Mexico on Tuesday outlined tariffs against a wide range of US agricultural imports as well as steel products in response to American measures, sending the peso falling more than 1 per cent from Monday's closing level.
The country will impose tariffs on a slew of products produced by America's farmers, including pork, cheese, apples and potatoes, according to a document released by the Mexican government. Steel products will also be targeted.
Mexico's decision, which it had foreshadowed in recent days, comes in response to US tariffs on steel and aluminium imported from Mexico, Canada and the EU.
The peso has been under pressure of late amid growing concerns about trade between Mexico and the US, which is the world's biggest developed economy.
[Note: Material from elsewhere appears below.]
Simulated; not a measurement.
{"formula": "SmPS", "space_group": "Pnma", "property": "band gap under pressure", "method": {"name": "r²SCAN, from cells of slightly less and more volume with the shape and atoms relaxed, at 0 K", "program": "our DFT code", "known_error": "In our tests of r²SCAN on nine mostly stiff crystals without moments, the gap's dE/d ln V was on average 1.0 eV from the measured one and its dE/dP 7 meV per GPa, though a soft crystal's error per GPa can be many times that; none of those tests used our PAW files with 4f in the core."}, "notes": ["With 4f held in the core, the band edges are those of the other electrons, and the real crystal may have a 4f level between them.", "The remaining notes are on the crystal's structure and ground state.", "Sm is calculated as trivalent, with its 4f electrons held in the core, so their moment and levels are left out. Its PAW file is pslibrary's, regenerated with an added f projector that was set by agreement with VASP.", "Sm's empty 4f level may really lie below the conduction band, and narrow the gap."], "caution": "The crystal's structure or ground state is in some doubt; see the notes after the results.", "structure": {"cell": {"a": 5.498, "b": 5.44, "c": 16.996}, "sites": [["Sm", "4c", 0.0151, 0.25, 0.1475], ["Sm", "4c", 0.4839, 0.25, 0.8623], ["P", "8d", 0.1988, 0.5424, 0.9972], ["S", "4c", 0.0112, 0.25, 0.3169], ["S", "4c", 0.4852, 0.25, 0.6892]], "relaxed_in": "r²SCAN", "starting_structure": "a calculated one from the Materials Project"}, "values": {"gap_slope_with_pressure_meV_per_GPa": 19.3, "gap_slope_with_log_volume_eV": -1.61, "least_direct_gap_slope_with_log_volume_eV": 1.23, "hydrostatic_bulk_modulus_GPa": 83.4}, "ground_state": {"method": "r²SCAN", "program": "our DFT code", "energy_above_hull_meV_per_atom": 0, "band_gap_eV": 0.57, "magnetic_order_without_4f_moments": "none"}, "notes_on_the_results": {"notes": ["With 2% less and more volume (steps of 0.02 in ln V), and the shape and atoms relaxed, the pressure changes by +1.74 and −1.59 GPa, which is a bulk modulus of 83.4 GPa. Each 1% of volume changes a by 0.34%, b by 0.31% and c by 0.35%.", "The r²SCAN gap changes by +31 meV when squeezed and by −34 meV when stretched, so dE/d ln V is −1.61 eV and dE/dP is 19.3 meV per GPa.", "The least direct gap changes by −25 meV when squeezed and by +24 meV when stretched, so its dE/d ln V is 1.23 eV and its dE/dP is −14.7 meV per GPa.", "The remaining notes are on the crystal's structure and ground state.", "Learned potentials relaxed some other structures of this formula and put them higher, and DFT didn't calculate them, so one may still be lower.", "At its size, the gap in r²SCAN is typically 20 to 40% too narrow, by our tests, and can be under half the real one."]}, "run_times": {"this_property": ["Our DFT code, r²SCAN relaxation in a fixed cell, 6 runs (24 atoms, 100 k-points): from 23 s (3 steps) to 38 s (4 steps) on 16 vCPUs (AMD EPYC), summing to 3.0 min.", "Our DFT code, r²SCAN single point with band energies, 3 runs (24 atoms, 50 k-points, bands at 34 k-points): 13 to 18 s each on 16 vCPUs (AMD EPYC), summing to 46 s.", "Together these used 61 vCPU-minutes."]}}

Negotiations over the North American Free Trade Agreement have hit several snags and some strategists have said they fear President Donald Trump will pull America from the pact that underlies trade between the US, Mexico and Canada.
Just before 8:00am in New York, the peso fell 1.6 per cent against the US dollar, with one greenback buying MXN20.4. It brought the currency to levels not seen since February 2017, according to Reuters data. (Get the latest quote for the US dollar/Mexican peso here.)
"The Mexican peso fell …after Mexico published further details about the imposition of tariffs on US pork and amid uncertainty about the effects it will have on Nafta renegotiation," Mexican bank Monex said in a note to clients.